Introduction
This document provides a series of word problems designed to help you
practice using the dplyr
package with the flights dataset.
The problems range from simple tasks that require a single function to
more complex tasks that require piping (%>%
) together
multiple functions. All questions are referring to the
nycflights13
data.
Easy Problems
- Filter: Find all flights that departed before 6 AM
on January 1.
- Mutate: Add a new column that shows the flight
duration in hours (assume
air_time
is in minutes).
- Select: Retrieve only the columns
year
, month
, day
,
air_time
, and distance
for February
flights.
- Distinct: Find all unique airlines in the
dataset.
Medium Problems
- Group By and Summarize: Calculate the average delay
by carrier. Consider both
arr_delay
and
dep_delay
.
- Slice: Select the first 3 flights of each day in
January.
- Mutate and Filter: Add a column for the speed
(distance divided by air time in hours) of each flight and then find
flights that had an average speed lower than 300 miles per hour.
- Select and Distinct: Find distinct origin and
destination airport pairs.

Problem details
List every label that comes before a colon under the headings "Easy Problems" and "Medium Problems" in the dplyr practice document.

Information given
Estimated by a model fitted to DFT

Within ML-HSE06, substitutional N on the C sublattice next to an extra, interstitial Fe atom in C (space group Fd-3m) is found to have a binding energy at E_F = the valence band's top of -1 eV.
Within ML-HSE06, a Co atom at an interstitial site beside Ag on the Ge site in zinc-blende SiGe (space group F-43m) (an ordered alloy) is found to have a binding energy associated with Ag_Ge(-2) + Co_i(+1) → Ag_Ge–Co_i(-1) of 1.09 eV.
A nearest-neighbor pair of Zn substituting for Ga and a Sb atom occupying a Zn site in InGaZnO4 (space group P2/m) (an ordered alloy) was studied in surrogate HSE06, where its Fermi-level-dependent binding energy at mid-gap equals 1.11 eV.
A nearest-neighbor pair of silicon replacing an oxygen atom and a lutetium atom occupying a hafnium site in monoclinic HfO2 (space group P21/c) was studied in ML-predicted HSE06, where its equilibrium binding energy at mid-gap equals 1.01 eV.
Co_int(+3) in CdTe (zinc-blende) was studied in ML-HSE06, where its hopping barrier for long-range diffusion equals 0.75 eV.
The Na_i-Si_i complex in silicon was studied in ML-HSE06, where its Fermi-level-dependent binding energy at the conduction band's bottom equals 1.23 eV.
Within ML-estimated HSE06, Ni in place of one Ge atom paired with Sb at a Ge site in rutile GeO2 (space group P42/mnm) (remark: shallow levels aren't counted) is found to have a ε(+1/0) referenced to the valence band edge of 0.93 eV.
Within surrogate HSE06, Mg on the Zr sublattice as a nearest neighbour of substitutional F on the O site in HfZrO4 (space group Pc) (an ordered alloy) is found to have a fixed-charge binding energy for F_O(-1) + Mg_Zr(-2) → F_O–Mg_Zr(-3) of 0.3 eV.
A nearest-neighbor pair of a Zr_Al substitution and W replacing an Al atom in zinc-blende AlAs was studied in estimated HSE06 (remark: shallow levels aren't counted), where its position of the +2/+1 level above the VBM equals 1.11 eV.
The first-neighbour pair formed by one Lu atom in place of a host Si atom and Te on the O sublattice in α-quartz SiO2 was studied in ML-predicted HSE06, where its binding energy (positive if they attract) (Lu_Si(+1) + Te_O(+2) + h⁺ → Lu_Si–Te_O(+4)) equals 4.73 eV.
The nearest-neighbour configuration of Si on the S sublattice and an extra H atom between lattice sites in bulk 2H-MoS2 was studied in estimated HSE06, where its binding energy associated with Si_S(-1) + H_i(0) → Si_S–H_i(-1) equals 1.95 eV.
A nearest-neighbor pair of Ti substituting for Si and substitutional In on the Si sublattice in beta-Si3N4 (space group P63/m) was studied in estimated HSE06 (remark: shallow levels aren't counted), where its transition level above valence band (0/-1) equals 0.52 eV.
Within ML-predicted HSE06, Mg on In's site next to interstitial Mn in bixbyite In2O3 is found to have a charge-conserving binding energy for Mg_In(0) + Mn_i(+3) → Mg_In–Mn_i(+3) of 2.04 eV.
The interstitial H atom with charge -1 in TiO2 (space group I41/amd) (anatase) was studied in ML-predicted r2SCAN, where its energy barrier for diffusion (excluding formation) equals 0.67 eV.
The Ni_Zn substitutional defect and Ta occupying one Zn site on neighbouring sites in zinc-blende ZnSe (space group F-43m) was studied in estimated HSE06 (remark: shallow levels aren't counted), where its E(0/-1) − E_VBM equals 2.06 eV.
Within ML-predicted HSE06, an Ag_B substitution next to a Li_i interstitial in zinc-blende BAs is found to have a binding energy (positive if they attract) (Ag_B(-2) + Li_i(+1) → Ag_B–Li_i(-1)) of 1.52 eV.
Within ML-HSE06, the Ga_Al-Ta_Al complex in alpha-Al2O3 (space group R-3c) (remark: shallow levels aren't counted) is found to have a thermodynamic +1/0 level above the valence band of 5.77 eV.
Within ML-predicted HSE06, a single Ni interstitial with Mo on the Zn sublattice as its nearest neighbour in wurtzite ZnO is found to have a binding energy (positive if they attract) (Mo_Zn(+2) + Ni_i(+2) → Mo_Zn–Ni_i(+4)) of -1.78 eV.
Within surrogate HSE06, Lu substituting for Zr in the first coordination shell of a single Cl atom replacing O in baddeleyite (ZrO2) (remark: shallow levels aren't counted) is found to have an energy of the 0/-1 transition above the valence band top of 4.94 eV.
Within surrogate HSE06, Ru migration by the interstitial mechanism in Ge (space group Fd-3m) (diamond-cubic, charge 0) is found to have a migration energy of 0.71 eV.
Within ML-HSE06, a vacancy of B next to interstitial N in hexagonal BN (remark: shallow levels aren't counted) is found to have a +2/+1 thermodynamic level below the CBM of 4.48 eV.
Diffusing Mo interstitials in the 0 charge state in hafnon, HfSiO4 was studied in ML-r2SCAN, where its migration barrier equals 0.86 eV.
Within estimated HSE06, a nearest-neighbor pair of Ta on the Ga site and Li substituting for Ga in zinc-blende GaP is found to have a binding energy for all-neutral constituents of 3.01 eV.
Within surrogate HSE06, N at a site normally held by O and the P_Sc substitutional defect side by side in bixbyite Sc2O3 (remark: shallow levels aren't counted) is found to have a transition level for -1/-3 relative to the VBM of 5.21 eV.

Response area
- Filter
- Mutate
- Select
- Distinct
- Group By and Summarize
- Slice
- Mutate and Filter
- Select and Distinct